Lovelock points out that observational data show the world is heating up faster than the most pessimistic scenario from the IPCC models. He makes it crystal clear why the IPCC, even though it includes many excellent individual scientists among its membership, is incapable of presenting a model which actually bears any relationship with what is really happening. Consensus reached through a fundamentally political process is not a mechanism that will ever achieve scientific truth.
The message is not wholly pessimistic, though. There are actions that we can take - and urgently should take - to slow this headlong rush to catastrophe even if we cannot halt or reverse it. Wholesale transition from fossil fuels to other sources of energy is necessary but not sufficient. He argues well the folly of wind power as even a partial solution, while enthusiastically supporting nuclear power. His clear presentation of the facts combined with his independence from the 'nuclear lobby' and from any green pressure group lend authority to his statements.
Lovelock also examines the prospects for various geo-engineering options though accepts that none are likely to be able to reverse global heating, and that none are risk-free. He identifies the burial of elemental carbon ('bio-char') as by far the most promising - but like all else, it will not happen unless there is a serious commitment and concerted effort. Similarly, the industrial synthesis of food and fuel from inorganic ingredients (mainly CO2 and water), using nuclear power as an energy source, would have added benefits of reducing our demand for agricultural land and taking CO2 out of the system.

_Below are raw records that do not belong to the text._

Relaxed structures: Mo2SSe3

Sheets with different numbers of (001) layers were taken from layered Mo2SSe3, stacked as in the bulk. Indices refer to the conventional cell of the ordered crystal (Pmc21). On the hexagonal axes of the simpler crystal in which S and Se aren't told apart, (001) is of the type {0001}. Each sheet stands free in vacuum, and its atoms and in-plane lattice relaxed.

Mo2SSe3 (Pmc21), relaxed in HSE06+D3 (VASP):
{"group": "Pmc2_1", "cell": {"a": 3.23, "b": 5.591, "c": 12.98}, "sites": [["Mo", "2a", 0, 0.3356, 0.2524], ["Mo", "2b", 0.5, 0.1703, 0.752], ["S", "2a", 0, 0.3337, 0.868], ["Se", "2a", 0, 0.3342, 0.6224], ["Se", "2b", 0.5, 0.1656, 0.3805], ["Se", "2b", 0.5, 0.1662, 0.1247]]}

Mo2SSe3 (Pmc21), relaxed in rVV10 (our DFT code):
{"group": "Pmc2_1", "cell": {"a": 3.32, "b": 5.747, "c": 12.996}, "sites": [["Mo", "2a", 0, 0.3356, 0.2526], ["Mo", "2b", 0.5, 0.1711, 0.7522], ["S", "2a", 0, 0.334, 0.87], ["Se", "2a", 0, 0.3346, 0.6197], ["Se", "2b", 0.5, 0.1651, 0.3831], ["Se", "2b", 0.5, 0.1659, 0.1224]]}

Mo2SSe3 (Pmc21), relaxed in r2SCAN+D3(BJ) (our DFT code):
{"group": "Pmc2_1", "cell": {"a": 3.267, "b": 5.656, "c": 12.891}, "sites": [["Mo", "2a", 0, 0.3358, 0.2524], ["Mo", "2b", 0.5, 0.1705, 0.7521], ["S", "2a", 0, 0.3337, 0.8692], ["Se", "2a", 0, 0.3342, 0.6211], ["Se", "2b", 0.5, 0.1655, 0.3816], ["Se", "2b", 0.5, 0.1662, 0.1236]]}

A sheet of Mo2SSe3 (Pmc21), 1 layer, relaxed in HSE06+D3 (VASP):
6
Lattice="3.2329 0 0 0 5.5946 0 0 0 16.4221" pbc="T T F"
Se 0 1.869 6.533
Se 1.616 4.669 6.566
Mo 1.616 0.955 8.219
Mo 0 3.719 8.223
S 0 1.869 9.723
Se 1.616 4.67 9.892

A sheet of Mo2SSe3 (Pmc21), 1 layer, relaxed in rVV10 (our DFT code):
6
Lattice="3.3165 0 0 0 5.7404 0 0 0 16.4221" pbc="T T F"
Se 0 1.917 6.498
Se 1.658 4.791 6.537
Mo 1.658 0.982 8.222
Mo 0 3.814 8.225
S 0 1.918 9.748
Se 1.658 4.792 9.928

A sheet of Mo2SSe3 (Pmc21), 1 layer, relaxed in r2SCAN+D3(BJ) (our DFT code):
6
Lattice="3.2698 0 0 0 5.6601 0 0 0 16.4221" pbc="T T F"
Se 0 1.891 6.529
Se 1.635 4.724 6.565
Mo 1.635 0.967 8.219
Mo 0 3.762 8.223
S 0 1.891 9.726
Se 1.635 4.725 9.895

A sheet of Mo2SSe3 (Pmc21), 2 layers, relaxed in HSE06+D3 (VASP):
12
Lattice="3.2315 0 0 0 5.5941 0 0 0 22.9199" pbc="T T F"
Se 0 1.868 6.524
Se 1.616 4.668 6.557
Mo 1.616 0.954 8.21
Mo 0 3.718 8.212
S 0 1.869 9.714
Se 1.616 4.669 9.878
Se 0 3.723 13.043
Se 1.616 0.929 13.074
Mo 0 1.875 14.732
Mo 1.616 4.641 14.726
S 0 3.726 16.23
Se 1.616 0.925 16.4

A sheet of Mo2SSe3 (Pmc21), 2 layers, relaxed in rVV10 (our DFT code):
12
Lattice="3.3179 0 0 0 5.7428 0 0 0 22.9199" pbc="T T F"
Se 0 1.918 6.49
Se 1.659 4.795 6.529
Mo 1.659 0.984 8.214
Mo 0 3.815 8.216
S 0 1.92 9.745
Se 1.659 4.794 9.916
Se 1.659 0.953 13.04
Se 0 3.82 13.005
Mo 0 1.926 14.733
Mo 1.659 4.761 14.726
S 0 3.825 16.253
Se 1.659 0.947 16.434

A sheet of Mo2SSe3 (Pmc21), 2 layers, relaxed in r2SCAN+D3(BJ) (our DFT code):
12
Lattice="3.2686 0 0 0 5.6584 0 0 0 22.9199" pbc="T T F"
Se 0 1.889 6.546
Se 1.634 4.723 6.582
Mo 1.634 0.967 8.237
Mo 0 3.759 8.239
S 0 1.89 9.747
Se 1.634 4.722 9.906
Se 1.634 0.939 13.045
Se 0 3.765 13.012
Mo 0 1.898 14.706
Mo 1.634 4.693 14.699
S 0 3.769 16.207
Se 1.634 0.935 16.376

This is a book not only to be read but to be acted upon. Although private individuals can and should do whatever they can, many actions can be taken only at governmental level. Business, driven by short-term profit motives, cannot be expected to do anything without appropriate carrot-and-stick measures. It is vital, therefore, that our decision-makers read, understand, and accept the obligation that is theirs to ensure a long term future for humankind as an important component of our living planet. Procrastination or lip-service are nothing but death sentences for humanity.